Business Standard

KIOCL takes measures to cut costs, sustain plant

Company has entered into an O&M contract with public sector NMDC Ltd, which is setting up its own pellet plant

Mahesh Kulkarni Bangalore
Ore-starved KIOCL Ltd, the public sector miner, has embarked on a slew of measures to not only cut costs but also to sustain its standalone pellet plant. Signing an operation and maintenance (O&M) contract, VRS plan and disposal of mining assets are among the measures initiated by the company to keep itself slim and profitable.

As part of this exercise, the company has entered into an operation and maintenance (O&M) contract with public sector NMDC Ltd, which is setting up its own pellet plant.

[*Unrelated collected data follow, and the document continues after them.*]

{"compound": "Pd2Si on 3C-SiC(110)", "method": "ML-r²SCAN with HSE06 band edges", "remark": "this method failed a lab check", "electron barrier [eV]": 0.57}
{"compound": "film of Pt2Sn3 on GaN(0001)", "method": "ML-r²SCAN with HSE06 band edges", "remark": "this method failed a lab check", "electron barrier [eV]": 0.98}
{"compound": "Pd2As on InAlP2(001)", "method": "ML-r²SCAN with HSE06 band edges", "remark": "this method failed a lab check", "electron barrier [eV]": 1.26}
{"compound": "film of Pt2Si on ZnS(001)", "method": "ML-r²SCAN with HSE06 band edges", "remark": "this method failed a lab check", "electron barrier [eV]": 1.63}
{"compound": "film of YH2 on ZnO(0001)", "method": "ML-r²SCAN with HSE06 band edges", "remark": "this method failed a lab check", "electron barrier [eV]": -0.39}
{"compound": "PtIn2 on Ga2AsP(001)", "method": "ML-r²SCAN with HSE06 band edges", "remark": "this method failed a lab check", "electron barrier [eV]": 1.26}
{"compound": "film of HfSi on AlN(000-1)", "method": "ML-r²SCAN with HSE06 band edges", "remark": "this method failed a lab check", "electron barrier [eV]": 2.23}
{"compound": "film of Hf3Rh5 on Ge(111)", "method": "ML-r²SCAN with HSE06 band edges", "remark": "this method failed a lab check", "electron barrier [eV]": 0.59}
{"compound": "film of YZn12 on β-Ga2O3(-201)", "method": "ML-r²SCAN with HSE06 band edges", "remark": "this method failed a lab check", "electron barrier [eV]": 0.00}
{"compound": "HfPd3 on SiGe(110)", "method": "ML-r²SCAN with HSE06 band edges", "remark": "this method failed a lab check", "electron barrier [eV]": 0.69}
{"compound": "film of TiRe on GaN(0001)", "method": "ML-r²SCAN with HSE06 band edges", "remark": "this method failed a lab check", "electron barrier [eV]": 0.30}
{"compound": "ScIr on Si(001), with segregated F", "method": "ML-r²SCAN with HSE06 band edges", "remark": "this method failed a lab check", "electron barrier [eV]": 0.27}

Neural-network predictions (not simulated directly).

- Ba8Pr12Al10AgIrO43 (space group P-1), Ni on Al's site: ML-HSE06 (remark: further charges may be stable; 4f levels left out) transition level above valence band (0/-1) 0.6 eV
- Cd₂HgSeTe₂ (space group No. 36), substitutional Li on the Hg site: ML-DD-RSH-CAM (remark: further charges may be stable) transition level above valence band (0/-1) 0.0 eV
- CuNaS₃Ti (space group No. 62), substitutional Pt on the Ti site: ML-r2SCAN with HSE06 band edges (remark: further charges may be stable) transition level above valence band (0/-1) 0.5 eV
- CsK3ZnBi2 (space group P63/mmc), interstitial Zn: ML-r2SCAN+rVV10 with HSE06 band edges (remark: further charges may be stable) transition level above valence band (0/-1) 1.1 eV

{"compound": "YGa3Mo3O12F6", "space_group": "No. 4", "method": "ML-r²SCAN", "electronic dielectric constant": 3.46}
# Estimates from a network trained on simulations for possibly hypothetical materials (not first-principles results)

When MgZnS₂ in No. 115 is calculated with ML-r2SCAN, the high-frequency dielectric constant ε_∞ is 4.55. When LiLuSiO4 in P21 is calculated with ML-r2SCAN, the high-frequency dielectric constant ε_∞ (r2SCAN) is 3.09. We ran ML-HSE06 on ZrCd₂CoSn₂F₁₈ in No. 139 and found that its high-frequency dielectric constant ε_∞ is 2.15. When Cs2SO4 in Fd-3m is calculated with ML-r2SCAN, the high-frequency dielectric constant ε_∞ (r2SCAN) is 2.48.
Learned estimates of DFT results

* junction between Sr0.5Pb0.5SnO3 and La0.5Y0.5ScO3, strained to Sr0.5Pb0.5SnO3 (001): an ML model of a dielectric-dependent hybrid with spin–orbit coupling (remark: this method failed a lab check) conduction band offset (second layer relative to the first layer) 2.51 eV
- Sc2VRu5Si2 (space group P4/mbm), (221) surface: ML-RPBE H adsorption energy (RPBE) -0.93 eV
- Ag2SrZn (space group No. 62), (114) surface: an ML model of the study of adsorption in HSE06 (starting from r2SCAN's structures) energy of adsorption of HCOO from the Heyd–Scuseria–Ernzerhof (HSE06) functional -2.78 eV
- BaPtSr (space group No. 216), (311) surface: ML-DFT (r2SCAN) ΔE_H2O* (r2SCAN) -0.86 eV
- CaMg2Pd9 (space group No. 148), (40-41) surface: an ML model of the study of adsorption in HSE06 (starting from r2SCAN's structures) E_ads(Cl) from HSE06 -1.50 eV
- MnW (space group No. 65), (010) surface: an ML model of the study of adsorption in HSE06+D4 (starting from r2SCAN's structures) ΔE_ads(CO) at the HSE06-D4 level -2.42 eV
- CaGe2Ru2 (space group No. 139), (001) surface: ML-RPBE O adsorption energy (RPBE) -0.15 eV
- LaAuPt (space group I41md), (112) surface: ML-RPBE H adsorption energy (RPBE) -0.22 eV
- PdTi2V (space group No. 225), (111) surface: ML-RPBE O adsorption energy (RPBE) -2.88 eV
- Co10MnPt9 (space group No. 166), (10-14) surface: ML-RPBE H adsorption energy (RPBE) -0.39 eV
- MoO10Po2Sb2 (space group No. 15), (11-1) surface: an ML model of the study of adsorption in HSE06+D4 (starting from r2SCAN's structures) E_ads(O) from HSE06+D4 2.99 eV
- Al2BHf (space group No. 20), (101) surface: ML-DFT (r2SCAN) E_ad of H using r²SCAN -0.80 eV
- Pd3Be2 (space group P-3m1), (0001) surface: an ML model of the study of adsorption in HSE06 (starting from r2SCAN's structures) energy of adsorption of CO from the Heyd–Scuseria–Ernzerhof (HSE06) functional -1.26 eV
- TiSb4Pt3S5 (space group P213), (110) surface: ML-DFT (r2SCAN) E_ad of F using r²SCAN -0.95 eV
- La4Pt3 (space group No. 167), (01-12) surface: ML-DFT (r2SCAN) E_ad of F using r²SCAN -3.20 eV
- BiHfNb3S (space group No. 99), (001) surface: ML-BEEF-vdW, on RPBE's structures energy of adsorption E_ad of hydrogen at the BEEF-vdW level 0.38 eV
- BiN2 (space group No. 12), (11-1) surface: ML-RPBE ΔE_ads(OH) at the RPBE level 0.54 eV
- Rb2Cd3In (space group Pmma), (201) surface: ML-RPBE ΔE_ads(CO) at the RPBE level -0.10 eV
- MoO4Zr (space group No. 65), (010) surface: ML-DFT (r2SCAN) E_ad of F using r²SCAN -1.32 eV
- CuPd2Sr4 (space group No. 8), (110) surface: ML-RPBE O adsorption energy (RPBE) -1.84 eV
- GaTh2 (space group No. 140), (211) surface: ML-RPBE N adsorption energy (RPBE) -2.41 eV
- PdNb (space group P63/mmc), (10-13) surface: ML-DFT (r2SCAN) E_ad of O using r²SCAN -2.32 eV
- CoMn2Rh4V (space group No. 59), (100) surface: ML-RPBE O adsorption energy (RPBE) -0.82 eV
- AcNa2O4 (space group No. 15), (111) surface: ML-DFT (r2SCAN) E_ad of H using r²SCAN -1.46 eV
- CoFe2Pt5 (space group No. 123), (001) surface: ML-RPBE ΔE_ads(CO) at the RPBE level -1.21 eV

The company recently offered voluntary retirement scheme (VRS) to 300 employees which it considered surplus as it has no captive mines today. Other cost-cutting measures the company has executed in the recent past is disposal of mining and beneficiation plant at Kudremukh in Chikmagalur district of Karnataka. All these measures have resulted into a cost saving of close to Rs 100 crore annually to the company.
 

“We had to close our captive mines in 2006 following the Supreme Court direction. As a result, we had to offer VRS to surplus staff and 300 employees have accepted. In order to make use of the remaining technical staff, we have entered into an O&M contract with NMDC where we will deploy another 170 engineers to operate their pellet plant. Their salaries will be taken care of from this contract, which will in turn reduce burden on the company,” Malay Chatterjee, chairman and managing director, KIOCL Ltd told Business Standard.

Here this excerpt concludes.